First shown in Paris, the exhibit provides a rare glimpse of the period in which late Gothic exuberance was influenced by the energy and harmony of the Renaissance.
The collection of nearly 120 exquisite objects - including stained glass, tapestries, altarpieces, sculptures and illuminated manuscripts - features art produced around 1500.
It was a dynamic period in which France entered an age of rapid expansion and creative energy as two young kings - Charles VIII and Louis XII - pursued dynastic claims and dreams of glory.
The exhibit was organized jointly by the Art Institute and the Reunion des Musées Nationaux and includes treasures loaned from dozens of museums and private collections in Europe and the United States.
"It's the result of a years of research which shows that the art at the end of the Middle Ages and the art of the early Renaissance are not in opposition, but that there is a very significant continuity," said Jean-Paul Cluzel, president of the Reunion des Musées Nationaux and the Grand Palais.
"We are still in a period of profoundly religious art, but it is an art that at the same time is aesthetically ready to be part of the Renaissance."

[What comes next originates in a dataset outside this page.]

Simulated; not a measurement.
{"formula": "K5Y2Si4O13F", "space_group": "P2_1/m", "property": "point defect", "of": {"defect": "F vacancy"}, "method": {"name": "HSE06 supercell at one k-point, with the atoms held where r²SCAN left them after a search in PBEsol, and corrected for its size", "program": "VASP 6.6.1, with our DFT code for the band gap and the permittivities, and pydefect 0.10.1 for the correction", "known_error": "Seven anion vacancies' levels were 0.5 eV from measured ones on average."}, "notes": ["Charges from +1 to −1 were calculated, in a supercell of 100 atoms whose images lie 9.2 Å apart. There, at one mean-value k-point, away from Γ, VASP relaxed six defect structures with PBEsol, and then, with r²SCAN, the best at each charge that the defect held. A relaxation stops, often at its first step in the second functional, once it is predicted to gain under 4 meV more in the first or 8 meV in the second, and that gain is counted. One that runs out of steps may have up to 50 meV left. The size correction (after Kumagai and Oba) uses a static permittivity of 8.1 to 11.4 by axis.", "The remaining notes are on the crystal's structure and ground state.", "The gap in r²SCAN is typically 20 to 30% too narrow, by our tests."], "caution": "Some of these results are doubtful; see the notes after them.", "values": {"host_band_gap_eV": 6.17, "stable_charges": [1, 0, -1], "further_charges_may_be_stable": true, "transition_levels": [{"charges": "+1/0", "above_valence_band_eV": 4.21, "below_conduction_band_eV": 1.96}, {"charges": "0/-1", "above_valence_band_eV": 5.66, "below_conduction_band_eV": 0.52}]}, "structure": {"cell": {"a": 7.145, "b": 5.779, "c": 17.972, "beta": 92.45}, "sites": [["K", "2e", 0.0246, 0.25, 0.2502], ["K", "2e", 0.2932, 0.25, 0.6838], ["K", "2e", 0.2984, 0.25, 0.4949], ["K", "2e", 0.6284, 0.25, 0.8049], ["K", "2e", 0.7687, 0.25, 0.0107], ["Y", "2e", 0.0944, 0.25, 0.8691], ["Y", "2e", 0.8303, 0.25, 0.6099], ["Si", "2e", 0.2129, 0.25, 0.0766], ["Si", "2e", 0.4615, 0.25, 0.3261], ["Si", "2e", 0.5836, 0.25, 0.168], ["Si", "2e", 0.8362, 0.25, 0.4166], ["O", "2e", 0.1806, 0.25, 0.9865], ["O", "2e", 0.431, 0.25, 0.2343], ["O", "2e", 0.446, 0.25, 0.0917], ["O", "2e", 0.6891, 0.25, 0.3413], ["O", "2e", 0.7195, 0.25, 0.4921], ["O", "4f", 0.0441, 0.5161, 0.5929], ["O", "4f", 0.1268, 0.0179, 0.1126], ["O", "4f", 0.2931, 0.5173, 0.8283], ["O", "4f", 0.3739, 0.0146, 0.3558], ["F", "2e", 0.9592, 0.25, 0.742]], "relaxed_in": "r²SCAN", "starting_structure": "a calculated one from the Materials Project"}, "ground_state": {"method": "r²SCAN", "program": "our DFT code", "energy_above_hull_meV_per_atom": 0, "magnetic_order": "none"}, "notes_on_the_results": {"notes": ["VASP then ran HSE06 on three of the defect's structures and on the perfect cell, with the atoms held. Those are the states that were stable in r²SCAN or might become so, and the hybrid hasn't tested any other charge. The valence-band top is the perfect cell's highest level, moved by r²SCAN's step from its k-point to the true top, and the gap of 6.2 eV is HSE06's by our DFT code.", "As the Fermi level rises through the gap, the defect's charge goes from +1 to 0, then −1. (+1/0) lies 4.21 eV above the valence-band top and 1.96 eV below the conduction-band bottom. (0/−1) lies 5.66 eV above the valence-band top and 0.52 eV below the conduction-band bottom.", "Counting from the valence-band top, the study from r²SCAN's energies, in the same gap, has (+1/0) at 4.15 eV; (0/−1) at 5.66 eV.", "At a charge of +1, its 2 nearest Y (at first 2.44 to 2.51 Å away) move about 0.25 Å outwards, and its 4 nearest K (at first 2.65 to 2.90 Å away) move about 0.15 Å outwards. At a charge of 0, with one unpaired electron and 78% of the atoms' spin on two Y and three K, its 2 nearest Y (at first 2.44 to 2.51 Å away) move about 0.1 Å outwards, and its 4 nearest K (at first 2.65 to 2.90 Å away) move about 0.05 Å outwards. At a charge of −1, its 2 nearest Y (at first 2.44 to 2.51 Å away) move by under 0.05 Å on average, and its 4 nearest K (at first 2.65 to 2.90 Å away) move about 0.05 Å outwards.", "The study in r²SCAN has these doubts, which the hybrid hasn't tested. With the Fermi level at the conduction-band bottom, O on F's site and a distant vacancy of O together cost 0.7 eV less, so there this vacancy may turn into such a pair.", "HSE06 often makes so wide a gap too narrow, by a few tenths of an eV or, in the widest, by over 2 eV, so levels may lie further from one edge or both than is given, and one just inside the true gap may be missed."]}, "run_times": {"this_property": ["Our DFT code, r²SCAN single point (50 atoms, 12 k-points): 25 s on 4 vCPUs (AMD EPYC).", "Our DFT code, HSE06 single point (50 atoms, 8 k-points): 61 s on 32 vCPUs (AMD EPYC).", "Our DFT code, r²SCAN single point with band energies (50 atoms, 24 k-points, bands at 4 k-points): 12 s on 16 vCPUs (AMD EPYC).", "Our DFT code, r²SCAN DFPT Γ-point phonons, permittivity and Born charges with their ground state (50 atoms, 12 k-points, further k-points of its own for the field's response): 2.6 min on 16 vCPUs (AMD EPYC).", "pydefect, finite-size charge corrections, 7 runs: 2 to 3 s each on 4 vCPUs, summing to 15 s.", "Its runs, timed or not, include those on the perfect crystal, and the semilocal search for the defect's structures."]}}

The work incorporates the "extremely elaborate and delicate aesthetic" of the Renaissance, but has not yet adopted the humanistic philosophy and is still focused on the relationship between man and God, Cluzel told AFP.
One of the highlights of the exhibit is the golden vessel which held the heart of Anne of Brittany, who was twice crowned queen of France but asked that her heart be buried with her parents in Nantes while her body was buried in the French royal tomb at Saint-Denis.
It also includes a rare loan of Leonardo da Vinci's "Madonna of the Yarnwinder," portraits and devotional paintings by Jean Hey, known as the Master of Moulins, and a remarkable heart-shaped stained glass "The Virgin in Glory" from the Cathedral of Notre Dame in Moulins.
"This exhibition presents wonderful, precious objects that allow you to enter a sort of magical world of faith," said Martha Wolff, curator of the exhibition for the Art Institute of Chicago.
"This is a wide world of art that was conceived by really creative geniuses."
The exhibit, "Kings, Queens and Courtiers: Art in Early Renaissance France," runs through May 30.